Alice Hoffman : The Story Sisters
Alice Hoffman’s sense of the spiritual reality lying hidden inside the natural world has rarely been put to better use than in her creation of Arnish, a language and mythology shared by three sisters surnamed Story, and pitched to exclude their hopeful, fearful mother. In her searing novel The Story Sisters, she uses her lyrical, unflinching prose to peer inside such mysteries of sisterhood and motherhood. As the ties that bind the Story women stretch with rebellion and dissipate with death, Hoffman reveals the pain and possibilities for redemption that are both found in families, though not in equal measure.
The novel opens with a terrifying episode in Central Park, as oldest sister Elv persuades middle child Claire to drive off with a carriage horse that they are certain is being abused. In the ensuing wreck, Elv displays her power to redefine reality through her storytelling prowess, echoing a “bad day” years ago (only described in fleeting allusions) when a trusted adult’s threat to Claire was thwarted by Elv’s substitution of herself. The tale Elv tells herself about that incident convinces her that she isn’t of this world—she’s a fairy child in danger of being held captive by human stratagems of rope, bread, and iron. Unlike Claire and youngest sister Meg, who abandon Arnelle and its epic conflicts when they move into adolescence, Elv slips farther away from the human world, eventually becoming institutionalized. Their mother Alice peers into the sisters’ inexplicable lives from the sidelines, half-convinced her divorce has driven them to unhappy madness and paralyzed in her efforts to rebuild the easy relationships of childhood.

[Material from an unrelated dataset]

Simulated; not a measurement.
{"formula": "Ba2Zn4SnGe3", "space_group": "P-4m2", "property": "Mössbauer parameters", "of": {"nucleus": "119Sn"}, "method": {"name": "r²SCAN", "program": "dft", "known_error": "In our tests its isomer shifts missed 27 measured ones by 0.12 mm/s on average, and its splittings were typically a quarter off, and too large for tin(II)."}, "notes": ["The parameters are for atoms at rest. Velocities are for the γ ray of 23.87 keV. The splitting has the sign of eQVzz, for the excited level's tabulated quadrupole moment Q of −132 mb (Stone, IAEA, INDC(NDS)-0833, 2021).", "The isomer shift is against CaSnO₃ or SnO₂, from the density at the nucleus by a straight line that is fitted to the measured shifts of 27 sites. How well it ranks similar crystals hasn't been tested.", "Spin–orbit coupling is left out, which can move the gradients at and beside Sn. In our tests it moved some heavy elements' by next to nothing, and Bi's in Bi₂Se₃ by over half."], "values": {"sites": {"Sn": {"isomer_shift_mm_per_s": 2.17, "quadrupole_splitting_mm_per_s": 1.72, "Vzz_1e21_V_per_m2": -20.8, "asymmetry": 0, "Vzz_axis": "along c"}}}, "structure": {"cell": {"a": 4.559, "c": 10.835}, "sites": [["Ba", "2g", 0, 0.5, 0.2378], ["Zn", "1a", 0, 0, 0], ["Zn", "1b", 0.5, 0.5, 0], ["Zn", "2g", 0, 0.5, 0.6407], ["Sn", "1c", 0.5, 0.5, 0.5], ["Ge", "1d", 0, 0, 0.5], ["Ge", "2g", 0, 0.5, 0.8749]], "relaxed_in": "r²SCAN", "starting_structure": "a calculated one from the Alexandria database"}, "ground_state": {"method": "r²SCAN", "program": "dft", "energy_above_hull_meV_per_atom": 10, "magnetic_order": "none"}, "notes_on_the_results": {"notes": ["By Löwdin's projections, Sn's valence shell holds 1.55 s and 3.07 p electrons, of which the p orbital along the axis of Vzz holds 1.22 electrons, and the two across it 0.93 each on average. These counts move charge from anions to cations, so they compare only between sites with like neighbours, and to about 0.03 electron. In our tests such counts followed large changes of a gradient, but not always those of about 10%. In a few test crystals an s electron was worth about +3.6 mm/s of shift, and a p electron −0.4."]}, "run_times": {"this_property": ["r²SCAN single point with electric field gradients (10 atoms, 1,690 k-points): 24 s on 16 vCPUs (AMD EPYC).", "r²SCAN single point with electric field gradients (10 atoms, 784 k-points): 49 s on 4 vCPUs (AMD EPYC).", "r²SCAN single point (10 atoms, 384 k-points): 32 s on 4 vCPUs (AMD EPYC).", "Together these used 12 vCPU-minutes."]}}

With a sure hand, Hoffman moves between the interior lives of characters who see the world in very different ways: demon-haunted Elv, follower Claire, outsider Meg, powerless Alice, their romantic Parisian grandmother, and silent Pete, the private investigator who works substitute-father magic behind the scenes. Family members have a unique ability to inflict harm on each other, and in the saddest cases, life’s inexorable movements make restitution impossible. Hoffman knows how to portray these tragedies without excess adornment. Yet she believes that unexpected opportunities arise as the generations turn. Although The Story Sisters primarily tracks a downward spiral, the few fragile swings toward reconnection add a transcendent glow to the heartbreak Hoffman chronicles with such meticulous care.